Instructions to follow: From the wedding photography text, list the four things that it says happen to "Things" in the sentence beginning "Things get".

Passage:
Assuming you work all of that out, be prepared with plenty of film and no less than two of any piece of equipment you might possibly have a need for, including camera bodies, lenses, flashes, etc. Double that for cables of any kind and for batteries. Things get dropped, lost, bent, and broken, and the happy couple isn't going to have any sympathy for YOU if your prized and expensive camera is dropped and they don't get THEIR pictures.

 

You will need to know, in advance of the big event, every possible photo setup you intend to use and plenty of them that you won't. You can't make this stuff up on the fly on the wedding day because the wedding party isn't going to give you time for it. If you get an hour to shoot 60 photos, praise your good luck.

 

You will need to be prepared to do all sorts of stuff that has nothing much to do with photography, including soothing the frayed nerves of the bride, telling groomsmen how to dress themselves, telling bridesmaids how to stand so that they don't look like they just got off a horse, keeping track of wandering ushers and relatives, making minor repairs to dresses, shirts, and floral boquets, and a long laundry list of other things you have probably never considered. If one of the groomsmen puts his flower on the wrong lapel, the bride will notice it in the photos, she probably won't like it, and it will be YOUR FAULT that it's wrong. Don't count on friendship to save you when things go wrong, especially if your friend is the groom. Few men have any concept at all how overwhelming and consuming an event a wedding is for a bride. Additionally, it's more difficult to do this work for people you know than for people you don't know. Even if you're competent, they'll treat you like a friend and ignore half of what you ask of them, rather than treating you like a person with a job to do.

Data block:
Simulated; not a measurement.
{"formula": "C5H4O2N4", "space_group": "P-1", "property": "band gap", "method": {"name": "HSE06, without phonons or spin–orbit coupling, but for the values that name the coupling", "program": "dft", "known_error": "In our tests on crystals of molecules or rare-gas atoms, HSE06's gap was 2 to 4.6 eV narrower than our G₀W₀'s and 3.8 narrower than one measured band gap, though 0.3 above one edge of absorption."}, "notes": ["HSE06's band edges were sought on its k-mesh, at points where the ground state's bands lie at or near their edges, and where its own levels pointed to a narrower gap. So a place that symmetry doesn't fix is usually taken from those bands, and is only rough.", "Coordinates of k are in the reciprocal axes of the conventional cell."], "caution": "The crystal's structure or ground state is in some doubt; see the notes after the results.", "values": {"band_gap_eV": 4.19, "gap_type": "indirect, but nearly direct", "valence_top_at": "zone-boundary point k = (0, 0.5, −0.5)", "conduction_bottom_at": "near k = (−0.16, 0.45, 0.41)", "least_direct_gap_eV": 4.2, "least_direct_gap_at": "zone-boundary point k = (0, 0.5, −0.5)", "band_gap_with_spin_orbit_eV": 4.19}, "structure": {"cell": {"a": 6.669, "b": 6.678, "c": 7.33, "alpha": 98.42, "beta": 111.73, "gamma": 108.68}, "sites": [["C", "2i", 0.0543, 0.2546, 0.0174], ["C", "2i", 0.0664, 0.2453, 0.8349], ["C", "2i", 0.1531, 0.302, 0.3734], ["C", "2i", 0.251, 0.7614, 0.8685], ["C", "2i", 0.2926, 0.7972, 0.2278], ["H", "2i", 0.1311, 0.7447, 0.5607], ["H", "2i", 0.2149, 0.2645, 0.8026], ["H", "2i", 0.3841, 0.3262, 0.2476], ["H", "2i", 0.4736, 0.8159, 0.2991], ["O", "2i", 0.2948, 0.345, 0.5523], ["O", "2i", 0.4474, 0.772, 0.9038], ["N", "2i", 0.0829, 0.7372, 0.6799], ["N", "2i", 0.1517, 0.7857, 0.3151], ["N", "2i", 0.1736, 0.7724, 0.0213], ["N", "2i", 0.2118, 0.2901, 0.2149]], "relaxed_in": "r²SCAN+rVV10", "starting_structure": "a measured one from the Crystallography Open Database"}, "ground_state": {"method": "r²SCAN+rVV10", "program": "dft", "energy_above_hull_meV_per_atom": 135, "band_gap_eV": 3.32, "magnetic_order": "none"}, "notes_on_the_results": {"notes": ["At their nearest, the two edges' k-points lie 0.26 Å⁻¹ apart.", "Spin–orbit coupling doesn't change the gap in r²SCAN on this structure, and so is taken not to change HSE06's.", "The remaining notes are on the crystal's structure and ground state.", "Learned potentials relaxed some other structures of this formula and put them higher, and DFT didn't calculate them, so one may still be lower."]}, "run_times": {"this_property": ["HSE06 single point with band energies (30 atoms, 3×3×3 k-mesh, bands at 8 k-points): 32 s on 16 vCPUs (Intel Xeon).", "r²SCAN single point, 2 runs (30 atoms): 7 s (48 k-points) and 7 s (150 k-points) on 16 vCPUs.", "r²SCAN single point with band energies, 2 runs (30 atoms, 48 k-points): 9 s (bands at 114 k-points) and 11 s (bands at 23 k-points) on 16 vCPUs (Intel Xeon).", "r²SCAN+SOC single point with band energies (30 atoms, 48 k-points, with a search for the band edges over many further k-points): 27 s on 16 vCPUs (Intel Xeon).", "Together these used 25 vCPU-minutes.", "Of these, the runs added for a study of the band edges with spin–orbit coupling (methods run: r²SCAN, r²SCAN+SOC) used 16 vCPU-minutes.", "A calculation may also rest on runs that weren't added for it."]}}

Answer to the problem:
- dropped
- lost
- bent
- broken